In the same letter, Crockett also explained that he was attempting to alter the course of his life by giving up spirits and that he intended to imbibe nothing stronger than cider. “I trust that god will give me fortitude in my undertaking,” he wrote. “I have never made a pretention [sic] to religion in my life before. I have run a long race tho I trust that I was called in good time. I have been reproved many times for my wickedness by my dear wife who I am certain will be no little astonished when she gets information of my determination.”17
In March 1829, just after he watched the swearing-in of Andrew Jackson as the seventh president of the United States, along with Vice President John C. Calhoun of South Carolina, Crockett launched his own campaign for reelection to the Twenty-first Congress of the House of Representatives. When newspaper smears accused him of every sin imaginable, including adultery, drunkenness, and gambling, Crockett replied with humor and sarcasm. “They accuse me of adultery! It’s a lie. I never ran away with any man’s wife that wasn’t willing…they accuse me of gambling! It’s a lie; I always plank the cash…and, they accuse me of being a drunkard! It’s a d—d lie, for whisky can’t make me drunk.”18
Although Crockett’s chief opponent was once again Colonel Adam Alexander, he remained quietly confident of victory throughout the reelection campaign. He may not have been able to get his land bill through Congress, but it was not for any lack of trying. He knew that effort would be in the voters’ minds when they went to the polls, and he was correct.
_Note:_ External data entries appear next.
{"compound": "BaPdGeSi2", "space_group": "I4mm", "system": "(100) surface, 8.8 Å film", "method": "rev-vdW-DF2", "specific surface energy [J/m^2]": 0.90}
{"compound": "tetragonal Sb1 Ta1 Ti1(001) slab", "space_group": "#139", "system": "slab thickness = 7.1 Å", "method": "vdW-DF-cx", "remark": "doubtful: it includes the strain energy of another functional's geometry", "specific surface energy [J/m^2]": 1.00}
{"compound": "IrCo4Ag3", "space_group": "P3m1", "system": "(11-20) surface, 4.0 Å film", "method": "SevenNet-l3i5 (machine-learned potential)", "specific surface energy [J/m^2]": 1.66}
{"compound": "tetragonal Ca1 Cu4 Mg2(100) slab", "space_group": "#139", "system": "slab thickness = 9.9 Å", "method": "HSE06", "remark": "doubtful: it includes the strain energy of another functional's geometry", "specific surface energy [J/m^2]": 1.11}
{"compound": "tetragonal La4 Mg5 Y1(101) slab", "space_group": "#123", "system": "slab thickness = 11.4 Å", "method": "PET-OMat-S (machine-learned potential)", "specific surface energy [J/m^2]": 0.77}
{"compound": "cubic cadmium hexafluorozirconate(001) slab", "space_group": "#225", "system": "slab thickness = 16.9 Å", "method": "WC", "remark": "doubtful: it includes the strain energy of another functional's geometry", "specific surface energy [J/m^2]": 0.29}
{"compound": "orthorhombic Ge6 Mo1 Ti2(001) slab", "space_group": "#21", "system": "slab thickness = 13.4 Å", "method": "r2SCAN", "specific surface energy [J/m^2]": 1.57}
{"compound": "Y2Fe2CSn2", "space_group": "C2/m", "system": "(010) surface, 8.1 Å film", "method": "r2SCAN", "remark": "doubtful", "specific surface energy [J/m^2]": 1.36}
{"compound": "orthorhombic Fe2 Mn1 Ni3(010) slab", "space_group": "#38", "system": "slab thickness = 3.4 Å", "method": "MEAM (force field)", "specific surface energy [J/m^2]": 2.02}
{"compound": "tetragonal Rh2 Ta1 Zn1(100) slab", "space_group": "#139", "system": "slab thickness = 6.1 Å", "method": "BLYP", "remark": "doubtful: it includes the strain energy of another functional's geometry", "specific surface energy [J/m^2]": 1.57}
{"compound": "trigonal Ag1 Ga2 Pd2 Sc1(10-10) slab", "space_group": "#164", "system": "slab thickness = 7.6 Å", "method": "r²SCAN+D3(BJ)", "specific surface energy [J/m^2]": 1.76}
{"compound": "Zn3SSe2", "space_group": "Cc", "system": "(010) surface, 5.9 Å film", "method": "Stillinger-Weber (force field)", "specific surface energy [J/m^2]": 1.04}
{"compound": "tetragonal Ca4 Mg1(110) slab", "space_group": "#87", "system": "slab thickness = 13.6 Å", "method": "PBEsol", "specific surface energy [J/m^2]": 0.55}
{"compound": "rhombohedral potassium sulfhydrate(11-20) slab", "space_group": "#160", "system": "slab thickness = 9.8 Å", "method": "r²SCAN+rVV10", "remark": "doubtful: it includes the strain energy of another functional's geometry", "specific surface energy [J/m^2]": 0.30}
{"compound": "orthorhombic Ca2 Cu1 Pd2(100) slab", "space_group": "#71", "system": "slab thickness = 6.4 Å", "method": "HSE06", "remark": "doubtful: it includes the strain energy of another functional's geometry", "specific surface energy [J/m^2]": 0.98}
{"compound": "tetragonal Cu4 Ni4 Rh1(001) slab", "space_group": "#139", "system": "slab thickness = 5.3 Å", "method": "HSE06", "remark": "doubtful: it includes the strain energy of another functional's geometry", "specific surface energy [J/m^2]": 1.08}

First-principles data

When monoclinic HfO₂ [P2₁/c] is calculated with r²SCAN, the density is 10.10 g/cm³, the ΔE vs. competing phases is -389 meV/atom and the crystal binding energy relative to isolated atoms is 7.82 eV/atom. As measured, it has a density of 10.108 g/cm³ (monoclinic, baddeleyite type, 298 K, X-ray density) and a cohesive energy of 7.81 eV per atom (monoclinic, atomization enthalpy at 298 K, thermochemical cycle).
We ran PBEsol on MgNb₂O₄ [Pbcm] and found that its density is 5.88 g/cm³ and its ΔE vs. competing phases is -48 meV/atom.
We ran r²SCAN on HoMgPt [P-62m] and found that its density is 10.22 g/cm³, its ΔE vs. competing phases is 10 meV/atom and its N(E_F) is 0.73 per eV per atom.
When YRu₂Si₂ [I4/mmm] is calculated with PBEsol, the density is 7.09 g/cm³, the ΔE vs. competing phases is -133 meV/atom and the N(E_F) is 0.49 per eV per atom.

Computed values

crystal; system; method; remark; result
S on the Si site at the (114)[1-10] symmetric tilt grain boundary in C11b MoSi2; one solute atom per 0.81 nm²; r²SCAN; not checked against measurements; segregation energy from a substitutional site in bulk MoSi2 (negative if bound) (most stable site) -1.34 eV
Cl in place of Si at the MoSi2(110) (tetragonal) / TiN(111) (N-terminated) coincidence interface; substituting for Si 1.4 Å from the interface plane, one solute atom per 0.71 nm², matched at 4:9 surface cells, rotated by 0.1°, TiN strained by 0.9% and 0.6%; r²SCAN; "not checked against measurements; an idealized interface, with no sites tried inside the TiN"; segregation energy from a substitutional site in bulk MoSi2 (negative if bound) -2.73 eV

AlNdO₃ in Imma, #74, (121) facet | r2SCAN (remark: 4f levels left out) | VBM depth below vacuum 6.7 eV
AlBe₄CuO₆ in R3̄m, #166, (011̄2) facet | r2SCAN+U | VBM depth below vacuum 5.1 eV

- Sr2ZnSnS5 in Cmc21: DFT-r2SCAN average volume of strontium atoms by Bader partitioning 18.8 Å3, average volume of zinc atoms by Bader partitioning 13.1 Å3, average volume of tin atoms by Bader partitioning 15.1 Å3, average volume of sulfur atoms by Bader partitioning 28.8 Å3
- C15H8F5NO3 in P21: r2SCAN+rVV10 average volume of carbon atoms by Bader partitioning 8.9 Å3, average volume of hydrogen atoms by Bader partitioning 6.2 Å3, average volume of oxygen atoms by Bader partitioning 15.6 Å3, average volume of nitrogen atoms by Bader partitioning 15.2 Å3, average volume of fluorine atoms by Bader partitioning 14.9 Å3
- PtIrBa2Ge in P4/nmm: DFT-r2SCAN average volume of barium atoms by Bader partitioning 29.0 Å3, average volume of iridium atoms by Bader partitioning 22.2 Å3, average volume of platinum atoms by Bader partitioning 39.0 Å3, average volume of germanium atoms by Bader partitioning 24.4 Å3
- ordered Cs0.5Rb0.5CaSb in P4mm: r2SCAN+rVV10 average volume of cesium atoms by Bader partitioning 44.4 Å3, average volume of rubidium atoms by Bader partitioning 34.7 Å3, average volume of calcium atoms by Bader partitioning 16.8 Å3, average volume of antimony atoms by Bader partitioning 67.2 Å3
When InNiTi<sub>4</sub>N<sub>2</sub> [P-6m2] is calculated with r2SCAN meta-GGA, the electrons per atom (filled shells, Ti 3d) is 2.7, the band centre from the Fermi level (filled shells, Ti 3d) is -2.45 eV, the electrons per atom (filled shells, Ni 3d) is 8.8, the band centre from the Fermi level (filled shells, Ni 3d) is -2.00 eV, the electrons per atom (filled shells, In 5s) is 1.1 and the band centre from the Fermi level (filled shells, In 5s) is -5.94 eV.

CaSr2Cs3F9 (P-3m1, trigonal)
functional: hybrid DFT (HSE06)
computed smallest valence-to-conduction band separation at the same k-point: 8.70 eV
computed band gap in the presence of spin-orbit coupling: 8.65 eV

IrBaAs (P2_13, cubic)
functional: r2SCAN+rVV10
EFG V_zz (Ba): -4.72 ×10²¹ V/m²
EFG asymmetry (Ba): 0.00
absolute value of the nuclear quadrupole coupling constant of barium: 26.9 MHz
highest Ba NQR frequency: 13.5 MHz
EFG V_zz (As): 7.07 ×10²¹ V/m²
EFG asymmetry (As): 0.00

ZnNa2Br4 (Pnma, orthorhombic)
functional: r2SCAN+rVV10
average Bader volume of Na: 9.5 Å³
average Bader volume of Zn: 13.8 Å³
average Bader volume of Br: 41.6 Å³

Na4PdGeO6 (C2)
functional: hybrid DFT (HSE06)
computed E_gap: 3.32 eV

In the August election Crockett was rewarded with another term in Congress. Alexander gathered 3,641 votes and two minor candidates pooled a total of 168 votes. Crockett received 6,773 votes for a plurality of 3,132 votes.19
While he basked in another clear victory over Alexander, Crockett had to wonder exactly who was most responsible for all the defamatory stories and ugly accusations that had been heaped on him both before and during the campaign. He had his suspicions that the responsible parties were not only the Whigs but also some Jacksonian Democrats. As the new decade came around, Crockett realized that he had become a man without a party.